Repeat criminal sexual conduct offenders could spend more time behind bars.
Sponsored by Rep. Andrea Kieffer (R-Woodbury), HF142 would
expand felonious 5th-degree criminal sexual misconduct whereby a person who
engages in nonconsensual sexual contact with another person or who engages in masturbation or lewd exhibition of the genitals in front of someone under age 16
may be sentenced to up to five years in prison, if the person has a qualifying
prior offense.
Prior offenses that would qualify are: criminal sexual misconduct, criminal sexual predatory conduct, solicitation of a child, use of a child in a sexual performance, indecent exposure, child pornography, or a similar offense from another state.

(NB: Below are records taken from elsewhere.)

Neutral V_Sc in yttrium scandium indium nitride (Y₂ScInN₄) [R3m] (biaxial ε∥ = -3.6% on (0001), 32 atoms/cell) was studied in DFT (PBE), where its mean outward shift of the defect site's first shell of neighbours equals 0.140 Å and its largest shift of a host atom equals 0.141 Å.
Within DFT (PBE), neutral V_Si (site 2 of 6) in platinum nickel silicide (Pt₃Ni₅Si₈) [Cm] (supercell of 32 atoms) is found to have a mean outward shift of the defect site's first shell of neighbours of 0.010 Å and a largest shift of a host atom of 0.110 Å.
Neutral V_Sb in Al₃PAsSb [P3m1] (supercell of 24 atoms) was studied in DFT (r2SCAN), where its mean outward shift of the defect site's first shell of neighbours equals -0.221 Å and its largest shift of a host atom equals 0.444 Å.
Neutral V_Mo in intermetallic TiNbMo₂ [C2/m] (supercell of 32 atoms) was studied in DFT (PBE), where its mean outward shift of the defect site's first shell of neighbours equals -0.019 Å and its largest shift of a host atom equals 0.132 Å.
Neutral Te_Pt in platinum telluride (PtTe) [R3̄m] (biaxial ε∥ = +1% on (0001), 28 atoms/cell) was studied in DFT (PBEsol), where its mean outward shift of the defect site's first shell of neighbours equals 0.219 Å and its largest shift of a host atom equals 0.388 Å.
Neutral V_Zn in Zn₄Li₄As₃P [P4̄3m] (supercell of 24 atoms) was studied in DFT (PBEsol), where its mean outward shift of the defect site's first shell of neighbours equals 0.019 Å and its largest shift of a host atom equals 0.156 Å.
Within PBE+D3(BJ), a neutral Ge-on-Sn antisite in Sn2GeSe6 [C2/m] (27-atom cell) is found to have a mean outward shift of the defect site's first shell of neighbours of -0.107 Å and a largest shift of a host atom of 0.120 Å.
Neutral V_Mg in half-Heusler SnAuMg [F4̄3m] (supercell of 24 atoms) was studied in DFT (PBEsol), where its mean outward shift of the defect site's first shell of neighbours equals 0.023 Å and its largest shift of a host atom equals 0.057 Å.
Within DFT (PBE), neutral V_Mo (site 2 of 2) in MgP₂Mo₂O₁₀ [P1] (supercell of 30 atoms) is found to have a mean outward shift of the defect site's first shell of neighbours of 0.162 Å and a largest shift of a host atom of 1.937 Å.
Within DFT (PBEsol), neutral V_N (next to 4 Hf, 1 Nb and 1 Ti) in hafnium titanium niobium nitride (HfTiNbN₃) [I4mm] (supercell of 30 atoms) is found to have a mean outward shift of the defect site's first shell of neighbours of 0.026 Å and a largest shift of a host atom of 0.047 Å.
Neutral V_Si (next to 4 Si) in ordered Ge₀.₂₅Si₀.₇₅ [P2/m] (supercell of 32 atoms) was studied in DFT (PBE), where its mean outward shift of the defect site's first shell of neighbours equals -0.166 Å and its largest shift of a host atom equals 0.393 Å.
Within DFT (PBEsol), neutral V_O (site 3 of 3) in silica [Ima2] (supercell of 36 atoms) is found to have a mean outward shift of the defect site's first shell of neighbours of -0.354 Å and a largest shift of a host atom of 0.361 Å.
Within DFT (r2SCAN), neutral V_Zr in zirconium titanium nitride (Zr₂TiN₃) [I4/mmm] (supercell of 30 atoms) is found to have a mean outward shift of the defect site's first shell of neighbours of 0.098 Å and a largest shift of a host atom of 0.171 Å.
Neutral V_Hf (next to 2 C and 4 N) in ZrHf₃CN₃ [I4mm] (supercell of 32 atoms) was studied in DFT (PBE), where its mean outward shift of the defect site's first shell of neighbours equals 0.092 Å and its largest shift of a host atom equals 0.136 Å.
A neutral C vacancy (site 1 of 4) in ZrTa2C3 [Pmmm] (24-atom cell) was studied in DFT (PBE), where its mean outward shift of the defect site's first shell of neighbours equals 0.084 Å and its largest shift of a host atom equals 0.165 Å.
A neutral Mo-on-W antisite in WMoSi4 [C2/m] (36-atom cell) was studied in DFT (PBEsol), where its mean outward shift of the defect site's first shell of neighbours equals -0.003 Å and its largest shift of a host atom equals 0.004 Å.
Neutral V_S (site 4 of 8) in niobium tungsten molybdenum sulfide (NbWMo₂S₈) [P3m1] (supercell of 36 atoms) was studied in PBE+D3(BJ), where its mean outward shift of the defect site's first shell of neighbours equals 0.055 Å and its largest shift of a host atom equals 0.059 Å.
Neutral V_Si in C54 titanium disilicide [Fddd] (supercell of 36 atoms) was studied in DFT (PBEsol), where its mean outward shift of the defect site's first shell of neighbours equals -0.025 Å and its largest shift of a host atom equals 0.110 Å.
Neutral V_O (site 2 of 3) in Si₂GeO₆ [C2] (supercell of 36 atoms) was studied in DFT (PBEsol), where its mean outward shift of the defect site's first shell of neighbours equals -0.268 Å and its largest shift of a host atom equals 0.572 Å.
Within DFT (PBE), neutral Al_In in aluminum indium nitride (Al₂InN₃) [Cmc2₁] (supercell of 48 atoms) is found to have a mean outward shift of the defect site's first shell of neighbours of -0.212 Å and a largest shift of a host atom of 0.216 Å.
A neutral O vacancy (next to 2 Ti) in Ba2TiO4 [I4/mmm] (35-atom cell) was studied in DFT (PBEsol), where its mean outward shift of the defect site's first shell of neighbours equals 0.142 Å and its largest shift of a host atom equals 0.142 Å.
Within DFT (PBE), a neutral N vacancy (next to 4 Hf and 2 Zr) in HfZrN2 [P4/mmm] (32-atom cell) is found to have a mean outward shift of the defect site's first shell of neighbours of 0.011 Å and a largest shift of a host atom of 0.042 Å.
Neutral V_Hf in hafnium tin oxide (HfSnO₄) [Cmmm] (supercell of 24 atoms) was studied in DFT (PBEsol), where its mean outward shift of the defect site's first shell of neighbours equals 0.145 Å and its largest shift of a host atom equals 0.169 Å.
Neutral V_W in lead tungstate [C2/c] (supercell of 24 atoms) was studied in DFT-LDA, where its mean outward shift of the defect site's first shell of neighbours equals 0.878 Å and its largest shift of a host atom equals 1.063 Å.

Q: What does ωB97M-V/C-PCM//B3LYP-D4 give for the aqueous cleavage of the Zn-O bond of Zn(OH)(H2O)2-OZn(OH)(H2O)2 (a cluster model of an oxide of In, Ga, Zn or Sn, such as IGZO or ITO) by water (helped by NH3) (3 additional explicit water molecules, 1 M etchant, hydrolysis) (remark: this method missed its lab check; the change with temperature is unreliable; the metal has fewer neighbors than in many solids, so may react far more easily than its film; the metal may hold too few waters; ωB97M-V's barriers on metals are below measured ones; forms with a further bridge, which can be much lower, were left out)?
A: The log10 of the Eyring rate per bond in s⁻¹ (80 °C, 1 mol/L of etchant) is 2.8.

Task: estimate the ωB97M-V/C-PCM//B3LYP-D4 result for the cleavage of the Si–C bond in Si(OH)F2-CH2SiH3 (model cluster for SiC or SiCO) by aqueous F⁻ (3 additional explicit water molecules, 1 M etchant, associative mechanism) (remark: this method missed its lab check; the change with temperature is unreliable).
Answer: log10 of the Eyring rate per bond in s⁻¹ (80 °C, 1 mol/L of etchant) -7.9

Q: What does r²SCAN-D4/SMD//B3LYP-D4 give for the aqueous cleavage of the Si-C bond of Si(CH3)3-CH3 (a cluster model of a low-k organosilicate) by water (3 further explicit waters, in pure water, dissociative path) (remark: this method missed its lab check; the change with temperature is unreliable)?
A: The log10 of the Eyring rate per bond in s⁻¹ (80 °C, in pure water) is -18.2 and the log10 of the Eyring rate per bond in s⁻¹ (160 °C, in pure water) is -13.6.

Q: What does LC-ωPBE-D3(BJ)/SMD//B3LYP-D4 give for Si–O bond cleavage in Si(OH)F2-OSiH3 (a cluster model of SiO2) by F⁻ in aqueous solution (1 further explicit water, etchant at 1 mol/L, associative path) (remark: this method missed its lab check; the change with temperature is unreliable; with so few waters the separated reactants lie too high, so the etchant seems too reactive)?
A: The log10 of the Eyring rate per bond in s⁻¹ (80 °C, 1 mol/L of etchant) is 0.4.

Task: estimate the ωB97M-V/C-PCM//B3LYP-D4 result for the breaking of the Si-C bond in a cluster model of SiC or SiCO, Si(OH)3-CH2SiH3, by H2O in the aqueous phase (1 further explicit water, in pure water, direct path with no adduct) (remark: this method missed its lab check; the change with temperature is unreliable).
Answer: log10 of the Eyring rate per bond in s⁻¹ (80 °C, in pure water) -17.5 and log10 of the Eyring rate per bond in s⁻¹ (160 °C, in pure water) -13.2

Task: estimate the ωB97M-V/C-PCM//B3LYP-D4 result for the bond-cleaving attack of water, assisted by ethylenediamine (en), on the Si–N bond of the Si3N4 cluster model SiF3-N(SiH3)2 in the aqueous phase (3 additional explicit water molecules, 1 M etchant, associative mechanism) (remark: this method missed its lab check; the change with temperature is unreliable; ωB97M-V's Si-N barriers are far below those from measured etch rates).
Answer: log10 of the Eyring rate per bond in s⁻¹ (80 °C, 1 mol/L of etchant) 5.5

Q: What does DLPNO-CCSD(T)/CBS//B3LYP-D4 plus ωB97M-V/SMD solvation give for Si-Cl bond cleavage in Si(SiH3)3-Cl (cluster model of halogen-etched Si) by aqueous OH⁻ (reactants plus 3 explicit H2O, etchant conc. 1 M, direct non-adduct route) (remark: this method missed its lab check; the change with temperature is unreliable; rough, as its top isn't a saddle)?
A: The log10 of the Eyring rate per bond in s⁻¹ (80 °C, 1 mol/L of etchant) is 4.1.

Task: estimate the ωB97M-V/C-PCM//B3LYP-D4 result for the aqueous cleavage of the Si-H bond of Si(NH2)3-H (a cluster model of hydrogen-rich nitride or polysilazane) by OH⁻ (3 additional explicit water molecules, 1 M etchant, associative mechanism) (remark: this method missed its lab check; the change with temperature is unreliable).
Answer: log10 of the Eyring rate per bond in s⁻¹ (80 °C, 1 mol/L of etchant) 1.4

Task: estimate the PBE0-D3(BJ)/SMD//B3LYP-D4 result for the aqueous oxidation of the Si-Si bond of Si(OH)-Si at a corner of a ten-atom cage cut from silicon and capped with H, as on a (111) face (a cluster model of silicon) by peracetic acid (stepwise oxidative pathway, 1 M etchant, 3 added explicit waters) (remark: this method missed its lab check; the change with temperature is unreliable).
Answer: log10 of the Eyring rate per bond in s⁻¹ (80 °C, 1 mol/L of etchant) -0.9

Q: What does r²SCAN-D4/SMD//B3LYP-D4 give for the aqueous cleavage of the Si-O bond of Si(OH)3-OGa(OH)2(H2O) (a cluster model of a silicate of Ga) by OH⁻ (3 further explicit waters, etchant at 1 mol/L, associative path) (remark: this method missed its lab check; the change with temperature is unreliable; the metal has fewer neighbors than in many solids, so may react far more easily than its film; the metal may hold too few waters; forms with a further bridge, which can be much lower, were left out)?
A: The log10 of the Eyring rate per bond in s⁻¹ (80 °C, 1 mol/L of etchant) is -1.7.

Q: What does r²SCAN-D4/SMD//B3LYP-D4 give for the aqueous cleavage of the Ge-Sn bond of GeH2(OH)-SnH3 (a cluster model of GeSn) by water (3 further explicit waters, in pure water, direct path with no adduct) (remark: this method missed its lab check; the change with temperature is unreliable)?
A: The log10 of the Eyring rate per bond in s⁻¹ (80 °C, in pure water) is -4.4 and the log10 of the Eyring rate per bond in s⁻¹ (160 °C, in pure water) is -2.6.

Q: What does ωB97M-V/C-PCM//B3LYP-D4 give for water attack on cluster-modeled SiGe (Si(GeH3)2F-GeH3) with Si-Ge bond rupture in aqueous solution (associative reaction in pure water with 3 more waters included explicitly) (remark: this method missed its lab check; the change with temperature is unreliable; ωB97M-V's barriers for Ge and SiGe are far above those from measured etch rates)?
A: The log10 of the Eyring rate per bond in s⁻¹ (80 °C, in pure water) is -2.4 and the log10 of the Eyring rate per bond in s⁻¹ (160 °C, in pure water) is -1.1.

Task: estimate the DLPNO-CCSD(T)/CBS//B3LYP-D4 plus ωB97M-V/SMD solvation result for the aqueous cleavage of the Si-H bond of Si(SiH3)3-H (a cluster model of silicon) by HF with HCl (reactants plus 3 explicit H2O, preformed etchant complex conc. 1 M, direct non-adduct route) (remark: this method missed its lab check; the change with temperature is unreliable).
Answer: log10 of the Eyring rate per bond in s⁻¹ (80 °C, 1 mol/L of preassociated etchant) -3.5

Q: What does ωB97M-V/C-PCM//B3LYP-D4 give for HF-mediated Ge–Sn bond scission in the GeSn model cluster Ge(OH)3-SnH3 in water (3 additional explicit water molecules, 1 M etchant, associative mechanism) (remark: this method missed its lab check; the change with temperature is unreliable)?
A: The log10 of the Eyring rate per bond in s⁻¹ (80 °C, 1 mol/L of etchant) is -8.3.

Task: estimate the DLPNO-CCSD(T)/CBS//B3LYP-D4 plus ωB97M-V/SMD solvation result for HF2⁻-induced splitting of Si(OH)3-OSiH3 (SiO2 model cluster) at its Si–O bond under aqueous conditions (3 additional explicit water molecules, 1 M etchant, associative mechanism) (remark: this method missed its lab check; the change with temperature is unreliable).
Answer: log10 of the Eyring rate per bond in s⁻¹ (80 °C, 1 mol/L of etchant) 3.2

Task: estimate the PBE0-D3(BJ)/SMD//B3LYP-D4 result for the aqueous cleavage of the Si-O bond of Si(OH)2F-OSiH3 (a cluster model of SiO2) by NH2O⁻ (3 further explicit waters, etchant at 1 mol/L, associative path) (remark: this method missed its lab check; the change with temperature is unreliable).
Answer: log10 of the Eyring rate per bond in s⁻¹ (80 °C, 1 mol/L of etchant) 2.4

“These are what my county attorney, Pete Orput, would call the knuckleheads that keep doing these little silly things over and over and over again,” Kieffer said. “This gives them another tool in the toolbox to hang
over their heads and say, ‘Stop doing this or we’re gonna slap you with a felony next time.’ We hope that it’s a way to prevent worse offenses down the road.”Heard Thursday by the House Public Safety Finance and Policy Committee, the bill was held over for possible omnibus bill inclusion. It has no Senate companion.
“If we let individuals repeatedly violate members of our community over and over and over again, and the penalty does not increase, we are not doing our jobs; we are not protecting those in our communities that most need this protection,” said Assistant Goodhue County Attorney Erin Kuester (pictured above, middle, with Kieffer, right).
Donna Dunn, executive director of the Minnesota Coalition Against Sexual Assault, supports the bill as a way to intervene at a lower level of offending before someone gets to the point where prison is the result of their crime.
Rep. John Ward (DFL-Baxter) has sat on the Crow Wing County Sexual Assault Services Board for a dozen years.
“Each year I have seen the number cases and the number of sexual assaults escalate and intensify and become very much problematic in our society,” he said. “The earlier we try to intervene, the more likelihood that maybe we can make a positive impact.”